Now, for the first time, the California lab team used lasers to achieve a “net energy gain”, producing more energy in a fusion reaction than was used to ignite it.

Scientists heralded the breakthrough but said there were still decades of work to be done before fusion would be powering our everyday lives.

Nevertheless, the fusion breakthrough has the potential to significantly impact the trajectory of the climate crisis – driven by the planet-heating emissions created by burning fossil fuels.

According to CNN, the breakthrough was made by a team of scientists at the Lawrence Livermore National Laboratory’s National Ignition Facility in California on December 5 – a facility the size of a sports stadium and equipped with 192 lasers.

Granholm was further quoted to have said: “Ignition allows us to replicate, for the first time, certain conditions that are only found in the stars and sun.”

Granholm added: “This milestone moves us one significant step closer to the possibility of zero-carbon, abundant fusion energy powering our society.”

Granholm said scientists at Livermore and other national labs do work that would help the US move quickly toward clean energy and maintain a nuclear deterrent without nuclear testing.

“This is what it looks like for America to lead, and we’re just getting started,” Granholm said.

“If we can advance fusion energy, we could use it to produce clean electricity, transportation fuels, power, heavy industry and so much more.”

NIF’s target chamber is where the magic happens — temperatures of 100 million degrees and pressures extreme enough to compress the target to densities up to 100 times the density of lead are created there.

Director of the White House Office of Science and Technology Policy, Arati Prabhakar, spoke about how, as a young scientist early in her career, she spent three months at Lawrence Livermore working on its nuclear fusion project.

Prabhakar reflected on the generations of scientists who got to today’s achievement with nuclear fusion.

“It took not just one generation but generations of people pursuing this goal,” she said.

“It’s a century since we figured out it was fusion that was going on in our sun and all the other stars.
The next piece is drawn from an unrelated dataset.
First-principles data

According to r2SCAN, lithium niobate-type magnesium titanate has a crystallographic density D_x of 3.92 g/cm³, a decomposition energy (negative if stable) of 21 meV per atom and a cohesive energy E_c of 6.20 eV/atom. When MgTiO3 (geikielite, ilmenite type, R-3) is measured, the density is 3.896 g/cm³ (299 K, X-ray diffraction). At the HSE06 level, BiIrSe [P213] shows a computed direct band gap of 1.65 eV, a computed band gap including spin-orbit coupling of 1.06 eV, a crystallographic density D_x of 12.73 g/cm³ and a decomposition energy (negative if stable) of -94 meV per atom. In experiments on BiIrSe (P213), the density is 12.82 g/cm³ (pyrite type, 298 K, ordered, X-ray density). According to r2SCAN, a (001)-oriented surface of TiNbMo [#42] has a surface energy σ of 2.15 J/m2. At the r2SCAN level, stannite-type Cu2MnGeTe4 shows a maximum atomic magnetic moment μ_max of 4.34 μ_B, a J_s of 0.00 T and a min(E_non-FM) − E_FM of -13 meV per magnetic atom. According to r²SCAN+U+rVV10, Mn3In2Cl8 [#166] has a shear modulus of 8 GPa and an E of 21 GPa. At the r²SCAN+rVV10, averaged at 300 K level, half-Heusler NbCoSn shows an average hole effective mass of 1.19 m_0. At the r2SCAN level, Y3Sb [#86] (remark: the magnetic order is undecided) shows a maximum atomic magnetic moment μ_max of 0.22 μ_B, a J_s of 0.00 T, an unsigned degree of spin polarisation at E_F of 0.00 % and a min(E_non-FM) − E_FM of -1 meV per magnetic atom. At the r2SCAN level, Ba2Pt3Ga5 [#72] shows a shear modulus of 32 GPa and an E of 84 GPa. According to r2SCAN, Hf15ReO32 [#8] (remark: the magnetic order is undecided) has a maximum atomic magnetic moment μ_max of 1.38 μ_B, a J_s of 0.07 T and a min(E_non-FM) − E_FM of 0.0 meV per magnetic atom. According to r2SCAN, ZrSiSe [P4/nmm] has a shear modulus of 58 GPa and an E of 141 GPa. At the r2SCAN level, Zr3CAs [#63] shows an enthalpy of formation of -1.10 eV/atom. At the r2SCAN level, the (113) surface of AgAu5Al [P4/mmm] shows a surface energy σ of 0.99 J/m2.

In that century it took so many different kinds of advances that ultimately came together to the point that we could replicate that fusion activity in a laboratory.”

The director of the Lawrence Livermore National Laboratory, Kim Budil, said to “realise commercial fusion energy … many, many things” need to be done, such as creating “many, many fusion ignition events per minute”.

She added that a “robust system of drivers” was needed “to enable that.”